The Connie: They wouldn’t let me return the tuna!

Daughter: What tuna?

The Connie: I bought a tuna chunk can and it was yucksy pooey. So I took it back and they wouldn’t take it.

Daughter: You brought an opened can of tuna back to the store.

The Connie: Yes dude! That’s how they know it’s no good. It was like a soupy.  There was no chunk! And I talk to the guy and he tried to be Rico Suave, but he’s no Rico Suave man. And I told him it says chunk but there is no chunk. Not one tuna chunk! And he said I couldn’t return it cause I open it.  But how do I know it’s yucky soupy if I don’t open it!?

Daughter: Are you really this upset over a can of tuna? Where did you buy it.

The Connie: The Spanish market. It’s like kinda bad customer service dude.

Daughter: Well, it isn’t exactly a major conglomerate.

Son-in-Law: I don’t think they have extensive Management or Customer Service training.

The Connie: But it’s like bad customer service. And then all the checkout girls was giving a high five cause I yell at him.  I said “I’m not going to talk to a coorkrouch!”

Daughter: Coorkrouch?

The Connie: You know, like cucaracha! *La cucaracha, la cucaracha! Du nuh nuh nuh na na!* Oh, and they didn’t even have a poblano chipotle pepper!

Daughter: Are we still talking about the tuna? Why would there be peppers in the tuna?

The Connie: In the aisle.

Daughter: Cockroaches in the aisle?

The Connie: No! I asked for a chipotle pepper and they had none. But it’s a Spanish store! And they violate OSHA cause they have so much meat. It’s like, no way you can sell that much in a day. It’s like if I go there and see that so much meat I know they don’t sell it. It’s like, duh man!

Daughter: How is that an OSHA violation?

The Connie: You know they are making money off the meat, so why can’t they afford their employees? Whole Foods has good customer service.

Daughter: You can’t really compare Whole Foods and the local Spanish mart.

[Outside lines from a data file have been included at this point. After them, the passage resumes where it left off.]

Calculated properties

We ran ωB97M-V//ωB97X-D3(BJ) on dissociative electron attachment to gas-phase ReOF yielding ReF⁻ + O (remark: not checked against measurements) and found that its minimum energy thermochemically required for the reaction at 0 K is 5.29 eV. We ran DFT (LDA) on Al-doped wurtzite Zn0.67Mg0.33O with Al on 8.33% of cation sites and charge-compensating vacancies on 4.17% of cation sites (zero stress, one Zn26Mg16Al4O48 special quasirandom structure (SQS), single-domain) (remark: the same calculation in r2SCAN+rVV10 missed its lab check) and found that its d33 is 25.4 pm/V, its d31 is -10.3 pm/V, its d15 is -11.5 pm/V and its effective piezoelectric coefficient d33,f of a clamped film along c is 11.48 pm/V. When the reaction O-H* + SiMe2(nBu)(NMe2) → O-SiMe2(nBu)* + HNMe2 (SiMe2(nBu)(NMe2) = butyl(dimethylamino)dimethylsilane) on amorphous HfO2 with 6.7 OH/nm² (1.19 nm² supercell) is calculated with ωB97M-V//r2SCAN+rVV10 (remark: not checked against measurements; one patch of a glass that a learned potential made), the reaction energy from the separated reactants to the adsorbed products is -2.05 eV, the reaction energy from the separated reactants to the separated products is -1.22 eV and the E_des of the gaseous product is 0.83 eV. We ran r2SCAN+rVV10 on the 180° polarization domain wall on the (100) plane of orthorhombic ZrO2 (space group No. 29, Pca2_1) (with the tetragonal pattern reversed and the polar layers in register, at +2% biaxial strain across the polar axis) and found that its average zirconium bond length within a domain is 2.181 Å, its average length of the bonds formed by Zr at the domain boundary is 2.190 Å and its mean zirconium bond length at the transition state of the moving domain wall is 2.180 Å. We ran RPBE//rev-vdW-DF2 on CH2NH(a) → CHNH(a) + H(a) on RhAl(110)-Al/Rh and found that its forward barrier Ea,fwd, referenced to the adsorbed reactant is 0.35 eV and its transition-state energy referenced to the vapor-phase reactant is -0.19 eV. When gaseous SiH2(PH3) (name: dihydrido(phosphine)silicon) is calculated with ωB97M-V//ωB97X-D3(BJ) (remark: not checked against measurements), the ionization energy without geometry relaxation is 8.09 eV, the adiabatic ionisation energy is 7.48 eV, the EA (adiabatic) is 0.06 eV and the vertical detachment energy (VDE) of the anion is 0.73 eV. We ran r2SCAN molecular dynamics on a recoiling Si atom in Si (Fd-3m) (bonded to 4 Si, 144-atom cell at 0 K, kicked along [0.03 -1 0.37], 43° from pointing at a bonded neighbour, on a line that passes 1.2 Å from the Si atom 4.3 Å ahead) and found that its maximum kinetic energy of any atom other than the PKA at a recoil energy of 17.2 eV is 4.1 eV. We ran r2SCAN-D4//ωB97X-D3(BJ) on the gas-phase dissociative electron attachment e⁻ + HNEt2 → CH3CH2NHCH2CH2⁻ + H (parent molecule: diethylamine) (remark: not checked against measurements) and found that its minimum energy thermochemically required for the reaction at 0 K is 3.99 eV. When nickel-doped tetragonal HfO2 (space group P42/nmc) with Ni on 6.25% of its cation sites and compensating vacancies on 3.12% of its O sites (fully relaxed, single Hf30Ni2O62 SQS) is calculated with r2SCAN+rVV10 (remark: not checked against measurements; the tetragonal cell is distorted, and is tetragonal only on average), the direction-averaged optical permittivity is 4.72. We ran DFT (PBEsol) on an individual ruthenium atom adsorbed on the (110) surface of tantalum under an equibiaxial compressive strain of 1.5% (remark: not checked against measurements) and found that its lowest hopping diffusion barrier is 0.628 eV. When the polar Pca2₁ phase of HfO2 with 6.25 cat.% Y and F on 3.12% of anion sites (fully relaxed, single Hf30Y2O62F2 SQS) is calculated with r2SCAN+rVV10, the mean strain-clamped static permittivity, electronic plus ionic is 20.6, the εa at fixed strain (static, long axis) is 18.4, the static dielectric constant along b at fixed strain is 22.0 and the polar-axis (c) static dielectric constant, strain-clamped is 21.4. When the (31-41) twin in hcp Ru is calculated with DFT (r2SCAN), the largest interstitial site radius, taken to the nearest atomic centre rather than the atom's surface is 2.01 Å. When Ge (Fd-3m) with P on 0.781% of the Ge sites (3.4×10²⁰ cm⁻³) (periodic array of neutral dopants, at the undoped r2SCAN lattice, no spin-orbit coupling, conduction band edge taken at L) is calculated with DFT (r2SCAN) (remark: the same calculation in HSE06 missed its lab check; the band edge that is followed isn't the host's outermost in this method), the theoretical Eg(charged) − Eg(neutral) for the undoped host with as many extra electrons in jellium is -0.003 eV. When gaseous CHFBr (name: bromofluoromethyl radical) is calculated with binary-encounter-Bethe (BEB) theory on Hartree-Fock orbitals with an ωB97M-V threshold (remark: not checked against measurements), the peak electron-impact TICS is 6.71 Å² and the E(σ_max) for electron-impact ionization is 78 eV. When gaseous TaO(OH)3⁺ (doublet, cation of: trihydroxooxotantalum) is calculated with ωB97X-D3(BJ), the net Hirshfeld charge on the Ta atom is 1.13 e, the Hirshfeld partial charge on the terminal oxygen bound to the central tantalum is -0.11 e, the q_min (Hirshfeld, one OH ligand) is -0.02 e, the highest Hirshfeld charge on an OH ligand is 0.00 e, the Hirshfeld atomic spin population of tantalum is 0.03 and the Hirshfeld spin density on the terminal O of the central Ta atom is 0.91. When CH3CN on the Co/Si-terminated (100) surface of CoSi is calculated with optB88-vdW//rev-vdW-DF2 (remark: the same calculation in rev-vdW-DF2 missed its lab check), the adsorption energy E_ads (negative = bound) is -1.27 eV and the E_f [CH4(g)/NH3(g)/H2(g) reference] is 2.03 eV. We ran DFT (PBEsol) on tetragonal (P42/nmc) ZrO2 with Al on 6.25% of the cation sites and compensating vacancies on 1.56% of the O sites (clamped to the polar phase's (001) plane at 0% biaxial strain, in its own lowest orientation, one quasi-random Zr30Al2O63 cell) (remark: the same calculation in r2SCAN+rVV10 missed its lab check) and found that its film energy relative to the polar orthorhombic phase (Pca2_1) film is 1.9 meV per formula unit. We ran ωB97X-D3(BJ) on gaseous InHFCl⁺ (doublet, cation of: chlorofluorohydridoindium) and found that its In–H interatomic distance is 1.644 Å, its In–F interatomic distance is 1.879 Å, its In–Cl interatomic distance is 2.666 Å, its θ_Cl-In-F is 81 deg, its θ_Cl-In-H is 113 deg and its θ_F-In-H is 165 deg. When a Si atom (in C3H9O3Si; bonded to 3 O, and to O of the surface) of the adsorbed product of the step O-H* + SiPh(OMe)3 → O-Si(OMe)3* + C6H6 on OH-terminated α-cristobalite SiO2(101) bearing 4.9 single Si–OH groups per square nanometer (adsorbed at a surface density of 0.61 × 10¹⁴ per cm²) is calculated with PBEsol ΔSCF on r2SCAN+rVV10 geometries (remark: not checked against measurements; the product may have lower forms), the core-level Si 2p3/2 binding-energy shift (relative to Si bonded to 3 O and C in gaseous SiPh(OMe)3) is 1.27 eV. When aqueous [WCl5(H2O)] (octahedral, doublet) is calculated with B3LYP-D4/C-PCM with no outer waters, the d(O–H) of the most positively charged hydrogen is 0.974 Å, the zero-point energy (ZPE) is 80.3 kJ/mol and the tungsten coordination number (CN) is 6. When an In atom (bonded to 6 O; 3.74 Å from the defect) at interstitial H (charge -1; as H on metal; nearest metals Ga at 1.6 Å, Zn at 3.0 Å, In at 3.0 Å, Zn at 3.1 Å and Ga at 3.2 Å) in amorphous InGaZnO4 quenched at 270 K/ps is calculated with LAK on r2SCAN geometries (remark: such values missed their lab check, which had only other elements; a learned potential made the glass; usually not the lowest form at this charge; includes a lasting rearrangement of the glass), the ¹¹⁵In quadrupolar coupling constant C_Q is -304 MHz. We ran r2SCAN-D4//ωB97X-D3(BJ) on the gas-phase dissociation GeF3(OH) → GeF2(OH) + F (remark: not checked against measurements) and found that its dissociation energy at 0 K is 5.22 eV. We ran hybrid DFT (HSE06) on a Si vacancy with added 2 H near the interface of SiO2 on the polar faces of 4H-SiC (3.2 Å into the 4H-SiC from interface 1, the Si face, (0001), of 4H-SiC against SiO2) (remark: one site in one model; a broken-symmetry spin state; this method missed its lab check) and found that its ε(0/-1) − E_VBM, 4H-SiC is 1.38 eV. We ran RPBE on a Ni substitutional on Al (NiAl) in Al3Ti (titanium trialuminide) (#139) (Al 2b site, D0_22 structure) (remark: it's magnetic in only some functionals) and found that its μ_Ni of the defect atom (local, > 0 if aligned with the cell moment) is 0.00 Bohr magnetons.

Q: What does PBEsol give for GaAlCO (space group P3m1) (+3.6% uniaxial strain along [0001], other dimensions held)?
A: The mean distance to the nearest neighbour is 1.947 Å, the shortest distance from C to its first shell of neighbours is 1.932 Å and the longest distance from C to its first shell of neighbours is 1.950 Å.

Task: estimate the PBEsol result for orthorhombic CoGe<sub>2</sub> (space group Cmce) (ε<sub>biax</sub> = +1% in the (001) plane, all other strains zero).
Answer: mean distance to the nearest neighbour 2.456 Å, shortest distance from Co to its first shell of neighbours 2.455 Å and longest distance from Co to its first shell of neighbours 2.530 Å

Task: estimate the PBE result for PdSi (space group Pnma) (on the lattice of NiSi).
Answer: mean distance to the nearest neighbour 2.335 Å and mean distance from the Pd site to its 10 nearest neighbours 2.493 Å

Task: estimate the PBEsol result for trigonal MgCd<sub>2</sub>S<sub>3</sub> (space group P3m1) (with the lattice vectors of MgZn<sub>2</sub>S<sub>3</sub>).
Answer: mean distance to the nearest neighbour 2.346 Å and mean distance from the Cd site to its 4 nearest neighbours 2.391 Å

Q: What does LDA give for a freestanding sheet of MoReSe<sub>4</sub> (biaxial in-plane strain ε = +0.5%)?
A: The mean distance to the nearest neighbour is 2.485 Å, the height between the outermost atoms is 3.551 Å, the shortest distance from Se to its first shell of neighbours is 2.465 Å and the longest distance from Se to its first shell of neighbours is 2.560 Å.

Task: estimate the PBEsol result for In2GaSb3 (space group P3m1) (+4.5% biaxial strain in the (10-10) plane, other dimensions held).
Answer: mean distance to the nearest neighbour 2.801 Å, shortest distance from Sb to its first shell of neighbours 2.746 Å and longest distance from Sb to its first shell of neighbours 2.930 Å

Q: What does PBE give for monoclinic HfWO<sub>5</sub> (space group Pc) (+4.5% shear, axes [010] and [100])?
A: The mean distance to the nearest neighbour is 1.890 Å, the shortest distance from W to its first shell of neighbours is 1.789 Å and the longest distance from W to its first shell of neighbours is 2.111 Å.

Q: What does PBEsol give for a freestanding sheet of WSSe (biaxial in-plane strain ε = +1%)?
A: The mean distance to the nearest neighbour is 2.444 Å, the height between the outermost atoms is 3.357 Å, the shortest distance from W to its first shell of neighbours is 2.400 Å and the longest distance from W to its first shell of neighbours is 2.534 Å.

Task: estimate the PBE result for a freestanding sheet of WSe<sub>2</sub> (biaxial in-plane strain ε = +2%).
Answer: mean distance to the nearest neighbour 2.562 Å, height between the outermost atoms 3.313 Å, shortest distance from Se to its first shell of neighbours 2.562 Å and longest distance from Se to its first shell of neighbours 2.562 Å

Task: estimate the PBEsol result for cubic Be<sub>2</sub>Ge (space group Fm-3m) (ε<sub>biax</sub> = +2.25% in the (110) plane, all other strains zero).
Answer: mean distance to the nearest neighbour 2.336 Å, shortest distance from Be to its first shell of neighbours 2.336 Å and longest distance from Be to its first shell of neighbours 2.353 Å

Task: estimate the PBEsol result for orthorhombic Fe<sub>5</sub>Ni<sub>3</sub> (space group C222) (ε<sub>biax</sub> = +2% in the (001) plane, all other strains zero).
Answer: mean distance to the nearest neighbour 2.453 Å, shortest distance from Ni to its first shell of neighbours 2.434 Å and longest distance from Ni to its first shell of neighbours 2.546 Å

Task: estimate the PBEsol result for a sheet of MnTe (on the lattice of CuTe).
Answer: mean distance to the nearest neighbour 2.507 Å, height between the outermost atoms 3.610 Å and mean distance from the Mn site to its 8 nearest neighbours 2.552 Å

Q: What does PBEsol give for cubic LaGdB<sub>12</sub> (space group Fm-3m) (+2% uniaxial deformation along [110], cell otherwise fixed)?
A: The mean distance to the nearest neighbour is 1.847 Å, the shortest distance from B to its first shell of neighbours is 1.639 Å and the longest distance from B to its first shell of neighbours is 1.767 Å.

Q: What does PBEsol give for rhombohedral ZrNbO<sub>4</sub> (space group R-3m) (-2.25% uniaxial deformation along [11-20], cell otherwise fixed)?
A: The mean distance to the nearest neighbour is 2.130 Å, the shortest distance from Nb to its first shell of neighbours is 2.119 Å and the longest distance from Nb to its first shell of neighbours is 2.145 Å.

Task: estimate the PBE result for monoclinic Co<sub>3</sub>PtNi<sub>4</sub>Si<sub>4</sub> (space group Pm) (+2.4% shear, axes [010] and [100]).
Answer: mean distance to the nearest neighbour 2.311 Å, shortest distance from Ni to its first shell of neighbours 2.323 Å and longest distance from Ni to its first shell of neighbours 2.792 Å

Q: What does r2SCAN give for rhombohedral Li<sub>2</sub>Mn<sub>3</sub>GaO<sub>8</sub> (space group R-3m) (+2.25% shear, axes [11-20] and [0001])?
A: The mean distance to the nearest neighbour is 1.919 Å, the shortest distance from O to its first shell of neighbours is 1.909 Å and the longest distance from O to its first shell of neighbours is 2.004 Å.

Task: estimate the PBEsol result for rutile SnO2 (space group P42/mnm) (+2.25% shear strain between [100] and [001]).
Answer: mean distance to the nearest neighbour 2.064 Å, shortest distance from Sn to its first shell of neighbours 2.064 Å and longest distance from Sn to its first shell of neighbours 2.082 Å

Q: What does PBE give for HfTiNi2Si4 (space group Pm) (+2% uniaxial strain along [100], other dimensions held)?
A: The mean distance to the nearest neighbour is 2.446 Å, the shortest distance from Hf to its first shell of neighbours is 2.699 Å and the longest distance from Hf to its first shell of neighbours is 3.139 Å.

Q: What does PBE give for orthorhombic RuWCN (space group Pmm2) (with the lattice vectors of TaWCN)?
A: The mean distance to the nearest neighbour is 2.179 Å and the mean distance from the Ru site to its 6 nearest neighbours is 2.253 Å.

Q: What does PBE+D3(BJ) give for trigonal HfSTe (space group P3m1) (+2% uniaxial deformation along [11-20], cell otherwise fixed)?
A: The mean distance to the nearest neighbour is 2.646 Å, the shortest distance from S to its first shell of neighbours is 2.531 Å and the longest distance from S to its first shell of neighbours is 2.541 Å.

Q: What does PBE give for monoclinic Ba<sub>2</sub>SrSn<sub>3</sub>O<sub>9</sub> (space group Pm) (with the lattice vectors of Ba<sub>2</sub>SrTi<sub>3</sub>O<sub>9</sub>)?
A: The mean distance to the nearest neighbour is 2.171 Å and the mean distance from the Sn site to its 6 nearest neighbours is 2.017 Å.

Q: What does PBE give for tetragonal Ba<sub>3</sub>TaTi<sub>2</sub>O<sub>9</sub> (space group P4/mmm) (+2% uniaxial deformation along [110], cell otherwise fixed)?
A: The mean distance to the nearest neighbour is 2.181 Å, the shortest distance from Ba to its first shell of neighbours is 2.807 Å and the longest distance from Ba to its first shell of neighbours is 3.008 Å.

Q: What does LDA give for cubic Na<sub>2</sub>O (space group Pn-3m) (with the lattice vectors of Ag<sub>2</sub>O)?
A: The mean distance to the nearest neighbour is 2.009 Å and the mean distance from the Na site to its 2 nearest neighbours is 2.009 Å.

Task: estimate the PBEsol result for cubic Cu<sub>2</sub>IrGa (space group Fm-3m) (with the lattice vectors of Cu<sub>2</sub>CoGa).
Answer: mean distance to the nearest neighbour 2.471 Å and mean distance from the Ir site to its 8 nearest neighbours 2.471 Å

Task: estimate the PBEsol result for a freestanding sheet of C (uniaxially strained in-plane by +2%, normal to a shortest lattice vector, remaining dimensions unchanged) (remark: doubtful: the k-mesh, or the interpolation on it, may be too coarse).
Answer: mean distance to the nearest neighbour 1.429 Å, shortest distance from C to its first shell of neighbours 1.429 Å and longest distance from C to its first shell of neighbours 1.447 Å

Task: estimate the PBEsol result for tetragonal ordered In<sub>0.5</sub>Al<sub>0.5</sub>Sb (space group P-4m2) (+1% uniaxial deformation along [100], cell otherwise fixed).
Answer: mean distance to the nearest neighbour 2.724 Å, shortest distance from Al to its first shell of neighbours 2.693 Å and longest distance from Al to its first shell of neighbours 2.701 Å

Task: estimate the LDA result for stishovite (SiO2) (space group P42/mnm) (+4.5% shear strain between [001] and [110]).
Answer: mean distance to the nearest neighbour 1.748 Å, shortest distance from O to its first shell of neighbours 1.733 Å and longest distance from O to its first shell of neighbours 1.802 Å

Task: estimate the PBE result for trigonal BiScO<sub>3</sub> (space group P3m1) (with the lattice vectors of LuScO<sub>3</sub>).
Answer: mean distance to the nearest neighbour 2.153 Å and mean distance from the Bi site to its 7 nearest neighbours 2.369 Å

Task: estimate the PBEsol result for rhombohedral TaBGe<sub>2</sub> (space group R3m) (with the lattice vectors of VBGe<sub>2</sub>).
Answer: mean distance to the nearest neighbour 2.311 Å and mean distance from the Ta site to its 3 nearest neighbours 2.234 Å

Q: What does PBE give for C15 NbCo2 (space group Fd-3m) (+3% biaxial strain in the (001) plane, other dimensions held)?
A: The mean distance to the nearest neighbour is 2.541 Å, the shortest distance from Nb to its first shell of neighbours is 2.801 Å and the longest distance from Nb to its first shell of neighbours is 2.968 Å.

Task: estimate the r2SCAN result for In2TeS (space group Ima2) (+2% uniaxial strain along [100], other dimensions held).
Answer: mean distance to the nearest neighbour 2.835 Å, shortest distance from S to its first shell of neighbours 2.505 Å and longest distance from S to its first shell of neighbours 2.505 Å

Task: estimate the PBEsol result for monoclinic SiAl<sub>5</sub> (space group C2/m) (with the lattice vectors of GaAl<sub>5</sub>).
Answer: mean distance to the nearest neighbour 2.786 Å and mean distance from the Si site to its 12 nearest neighbours 2.840 Å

The Connie: Why not? It’s both food stores!  I’m going to find the owner and complain to him. No more Rico Suave manager.

The Rolling Dog.

The Connie: Hooligan was at the big park today. And he roll himself on the grass.  Then we went by later and he roll it again!

Daughter: Well, he is a dog.

The Connie: But it’s yucksy pooey with goose poops there! SO I had to wash him. And I took a big bottle of water and wash him in the parking lot. People were all staring and taking photos. But I don’t care cause I don’t want a goose poops in my car.

Daughter: Only vodka in your car, right?

The Connie: Yes, only vodka.

The Meter Maid.

The Connie: I got so mad today!

Son-in-Law: What happened?

The Connie: I saw a parking ticket person. And she was talking to a man on a stoop. And his car was park on the wrong side, but he was talking to the parking person. So I went and told her I got a ticket.  She said it wasn’t her and asked me where my car was so I show her.

Daughter: Um, mom.  Do me a favor, don’t talk to meter maids.  And if you do, don’t tell them which car is yours.  They will likely get pissed off and find any excuse to ticket you now.

The Connie: But Sammy! She was talking to the man and he didn’t get a ticket.  And she left, and then the brushy car cleaning thingy came and did sweeps and went around the car and he got no ticket!

Son-in-Law: Just don’t talk to meter maids anymore. Please.